How important is India as a market for you?
India has evolved and become a much bigger market. We have a big presence in India today. Almost 38 per cent of our 7,500-odd employees are in India. My focus from early days was, if a given function can be done in India, then it should be done in India.
The marketing and sales team apart, to cater to the India business, a big part of our engineering, quality assurance and testing, and cloud support function out of India. Also, 80 per cent of our finance team is in India. We have expanded into multiple cities. Chandigarh is the largest centre for us.

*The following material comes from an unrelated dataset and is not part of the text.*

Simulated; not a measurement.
{"formula": "CaY3Pt4", "space_group": "Pm", "property": "optical response and colour of a metal", "method": {"name": "r²SCAN", "program": "dft", "known_error": "In our tests on 21 metals, its reflectance near 633 nm missed the measured one by 4 percentage points in the median, but by 19 to 28 in copper, TiN and AuAl₂, and in an earlier test by 38 in VN."}, "notes": ["The spectrum is that of independent particles, without local fields or spin–orbit coupling. The free electrons' damping isn't calculated, but taken as 0.1 eV. The transitions between bands are smeared by 0.1 eV, and their lifetimes, which would smooth peaks and dips, are left out.", "A reflectance is a flat surface's at normal incidence, and the colour is that of its mirror reflection in daylight. They and ε are means over polarisations. The film is free-standing and has that mean ε, and the sunlight is AM1.5G. The sphere is far smaller than the wavelength, and a value for a range is a mean over photon energy. The dip is the lowest clear local minimum from 390 to 750 nm, and its place is only rough.", "The lowest plasmon is taken as the first energy at which ε₁ rises through zero with an ε₂ under 2, or under 5 if that zero is sharp. The strongest peak of energy loss can lie far higher. Over 8 eV ε₁ often grazes zero, so the plasmon can be many eV wide, and another zero could have counted. Its energy hasn't been tested against measurement."], "structure": {"cell": {"a": 5.622, "b": 4.408, "c": 7.184, "beta": 90.67}, "sites": [["Ca", "1a", 0, 0, 0], ["Y", "1a", 0.2238, 0, 0.4989], ["Y", "1b", 0.4973, 0.5, 0.137], ["Y", "1b", 0.7238, 0.5, 0.639], ["Pt", "1a", 0.509, 0, 0.8585], ["Pt", "1a", 0.703, 0, 0.364], ["Pt", "1b", 0.0122, 0.5, 0.2879], ["Pt", "1b", 0.2156, 0.5, 0.7652]], "relaxed_in": "r²SCAN", "starting_structure": "a guess, made by putting other elements into another crystal's structure, and relaxing or resizing it with learned potentials"}, "values": {"unscreened_plasma_energy_of_free_electrons_eV": 3.55, "least_unscreened_plasma_energy_over_polarisations_eV": 3.07, "polarisation_of_plasmon_and_onset": "in the direction in which the crystal conducts best", "lowest_plasmon_eV": 10.9, "interband_onset_eV": null, "reflectance_percent": {"450 nm": 48, "550 nm": 44, "633 nm": 48, "650 nm": 48}, "permittivity_at_633_nm": {"ε1": 1.5, "ε2": 16}, "dip_in_reflectance": {"wavelength_nm": 530, "reflectance_percent": 43}, "interband_ε2": {"0.5 eV": 41, "0.75 eV": 34, "1 eV": 34, "1.25 eV": 27, "1.5 eV": 16, "2 eV": 15, "3 eV": 15, "5 eV": 7.4}, "colour_CIELAB": {"L*": 73, "a*": 4, "b*": -3, "C*": 5}, "sunlight_absorbed_by_an_opaque_piece_percent": 46, "daylight_through_a_10_nm_film_percent": 31, "width_of_hyperbolic_range_eV": 0.0, "absorption_of_a_small_sphere_in_water_um2_per_um3": {"400 to 700 nm": 15, "700 to 1350 nm": 6.9}, "mean_interband_ε2_from_800_to_2500_nm": 29}, "ground_state": {"method": "r²SCAN", "program": "dft", "energy_above_hull_meV_per_atom": 6, "magnetic_order": "none"}, "notes_on_the_results": {"notes": ["The free electrons' plasma energy is 3.55 eV (3.8 along b, 3.8 at 4° from c and 3.1 nearly perpendicular to the bc plane). The plasmon is given for light polarised in the direction in which the crystal conducts best. That polarisation's ε₁ first rises through zero at 1.60 eV, but with an ε₂ of 20 that is too damped to count as a plasmon. The lowest zero that is sharp, or has little loss, is the plasmon at 10.90 eV.", "For light polarised in the direction in which the crystal conducts best, the ε₂ of the transitions between bands is already over 1 at 0.3 eV, the lowest energy that is looked at, so no onset is given. A clear window, in which it stays under 1 just above the plasmon, is looked for only where the plasmon lies under 5 eV.", "At 633 nm, by axis, ε is −0.52 + 18i along b, 1.9 + 16i at 41° from a and 3.2 + 14i at 41° from c. Depending on the polarisation, the reflectance runs from 43 to 53%, a contrast of 10 points.", "The absorption of a small sphere of it in water has no strong, clear peak between 0.5 and 5 eV, but rises to 67 μm² per μm³ by 5 eV. The sphere's plasmon needs ε₁ near −3.5 and a small ε₂.", "From 0.60 eV to 1.19 eV, ε₁ is negative for one polarisation and positive for another, and that is the widest of several such stretches. But to count as hyperbolic it has to be larger in size than ε₂ in both, and no such range is 0.05 eV wide. Within that stretch it comes nearest at 1.03 eV, where ε is −8.5 + 30i at 26° from c and 10 + 37i at 26° from a."]}, "run_times": {"this_property": ["r²SCAN single point with independent-particle optics (8 atoms, 320 k-points, 80-point k-mesh for the optics, 151 bands, k·p interpolation between the k-points): 2.2 min on 4 vCPUs (AMD EPYC)."]}}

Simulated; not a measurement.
{"molecule": "RhCl(NH2)", "what": "The cross section and rate for the ionisation of amidochlororhodium by electrons, with its polarisability, in the gas", "formula": "H2ClNRh", "ligands": {"NH2": "amido"}, "about": "Each species is calculated as one molecule in vacuum, in its lowest form found. Molecules are chosen to fill series, and some have never been made.", "series": ["The ions of MCl(NH2), in the gas", "The ions of Rh(NH2)X, in the gas", "The ions of RhClX, in the gas", "The ions of RhClₙ(NH2), in the gas", "The ions of RhCl₂₋ₙ(NH2)ₙ, in the gas"], "method": {"structure": "The lowest form found of the neutral, a doublet, from starts that the learned potential OrbMol-v2 proposed. It was relaxed in ωB97X-D3(BJ), in PySCF.", "cross_section": "The binary-encounter-Bethe (BEB) model of Kim and Rudd (Phys. Rev. A 50, 3954), a formula with no fitted constant, on the binding and kinetic energies of Hartree–Fock orbitals from PySCF 2.15.1. Those are in def2-TZVP. The highest level is moved to ωB97M-V's vertical ionisation energy, and the others keep Hartree–Fock's, which are often too deep. The rates depend strongly on those levels, so they're rougher than the peak. It's the total over all the ions that a collision gives, but leaves out excitation followed by autoionisation. Atoms beyond Ne have that basis uncontracted, and SBKJC core potentials, after Huo and Kim (Chem. Phys. Lett. 319, 576). Ionisation from those cores is left out. With a transition metal, Hartree–Fock can settle in another electronic state than DFT's, which wasn't tested for here. Where a repeat of such a molecule found another state, the peak moved by up to 14%.", "dipole_and_polarisability": "ωB97M-V without its VV10 term, in PySCF, with all electrons in x2c-TZVPPall and diffuse functions. The polarisability is the electronic part alone, from the dipole in small static fields."}, "checks_against_measurements": ["On 1 measured peak cross section of a transition metal's compound, BEB is off by 0.30 Å² (2.0%), but that is too few to judge.", "The rates, and the cross sections away from the peak, aren't checked.", "On 16 measured polarisabilities (of hydrides, halides, three metallocenes and OsO4), ωB97M-V is off by a mean of 0.31 Å³ (3.6%), which passes the limit of 6% that was set beforehand, as do its trends. It had no case like this one, so this counts as unchecked."], "doubts": ["Some of these results are doubtful; see the notes after them."], "vertical_ionisation_energy_eV": {"ωB97M-V": 9.02, "PBE0-D3(BJ)": 8.79, "r²SCAN-D4": 8.55, "B2GP-PLYP-D3(BJ)": 9.27, "CCSD(T)": 8.91}, "Hartree–Fock_orbitals_[binding_eV,kinetic_eV,electrons]": [[10.0, 44.2, 1, "moved to the ionisation energy"], [10.2, 42.8, 1], [10.2, 51.9, 1], [10.3, 37.3, 2], [11.4, 29.1, 1], [11.7, 76.0, 1], [11.8, 42.7, 1], [12.7, 75.9, 1], [12.8, 51.3, 1], [12.9, 39.6, 1], [13.1, 56.7, 1], [13.6, 61.7, 1], [14.4, 61.4, 1], [15.4, 49.6, 1], [16.9, 47.4, 1], [17.3, 52.9, 1], [19.2, 37.2, 2], [27.4, 15.5, 2], [30.5, 49.9, 1], [32.6, 53.7, 1], [63.4, 65.2, 3], [66.4, 64.8, 3], [101.2, 43.3, 1], [103.6, 43.1, 1], [424.9, 602.0, 2]], "BEB_cross_section_Å²": {"10 eV": 0.0669, "12 eV": 0.639, "15 eV": 2.06, "20 eV": 4.45, "30 eV": 7.71, "50 eV": 10.4, "70 eV": 11.0, "100 eV": 10.8, "200 eV": 8.81, "500 eV": 5.29, "1000 eV": 3.24}, "its_peak": {"eV": 77, "Å²": 11.1}, "BEB_rate_coefficient_for_Maxwellian_electrons_m³_per_s": {"kT = 2 eV": {"value": 3.5e-16, "with_the_methods'_highest_and_lowest_ionisation_energies": [3.3e-16, 3.8e-16]}, "kT = 3 eV": {"value": 2.7e-15, "with_the_methods'_highest_and_lowest_ionisation_energies": [2.6e-15, 2.8e-15]}, "kT = 5 eV": {"value": 1.6e-14, "with_the_methods'_highest_and_lowest_ionisation_energies": [1.6e-14, 1.7e-14]}, "kT = 10 eV": {"value": 8e-14, "with_the_methods'_highest_and_lowest_ionisation_energies": [7.9e-14, 8.1e-14]}}, "in_ωB97M-V": {"dipole_moment_D": 3.38, "mean_polarisability_Å³": 9.33}, "atoms_in_ωB97X-D3(BJ)_Å": "Rh 0.000 0.000 0.000; Cl 1.080 1.731 -0.862; N -1.827 -0.247 0.135; H -2.362 -0.371 -0.719; H -2.352 0.358 0.760", "notes_on_the_results": {"doubts": ["The methods disagree on the spin of RhCl(NH2): the quartet is lower in PBE0-D3(BJ) and r²SCAN-D4, by up to 0.05 eV. The relaxed RhCl(NH2) is taken as the doublet in every method.", "In the reference determinant of CCSD(T), RhCl(NH2)⁺ at the neutral's structure is a mixture of spins (⟨S²⟩ is 2.40, against 2.00 for a pure triplet), which makes CCSD(T) and B2GP-PLYP-D3(BJ) less sure."]}, "run_times": ["ωB97X-D3(BJ) relaxations of a neutral species, with its vibrations, and its single points in four functionals and with spin–orbit coupling, and its ions at that structure, its Hartree–Fock orbitals and its dipole in small fields, in PySCF (5 atoms): 985 s on 4 vCPUs (AMD EPYC)."]}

In fact, we opened our Bengaluru office before we opened our Silicon Valley office. In the past 5-6 years we have been seeing Indian customers getting sophisticated and savvy about cybersecurity.
Six years ago, India was probably the 13th country for Zscaler in terms of sales. Now it has become the fifth largest. The only countries ahead are the US, the UK, Germany and Japan. Today there is competition between my sales teams in India and Japan for the number four ranking.
You went to study in the US on a scholarship from JRD Tata. If you hadn’t got that, where would you be today? Also, your reflections on meeting JRD?
I would have probably been an engineering lead in one of the Indian companies. I had almost given up… I am sitting in a small village with no banks and no loans! The one thing that helped me was that I kept searching and trying to figure out what I could do to fund my flight tickets and spent hours and days in the library. And then I stumbled across this scholarship by accident. Perseverance helped.
So, after I applied, I went to Bombay, where I had a three- to four-minute interview with JRD Tata. He had all the files and asked 2-3 simple questions and said, ‘Go! Good Luck!’
So, I got a loan scholarship — a one-way ticket and $200 in cash. And we are where we are today, thanks to that.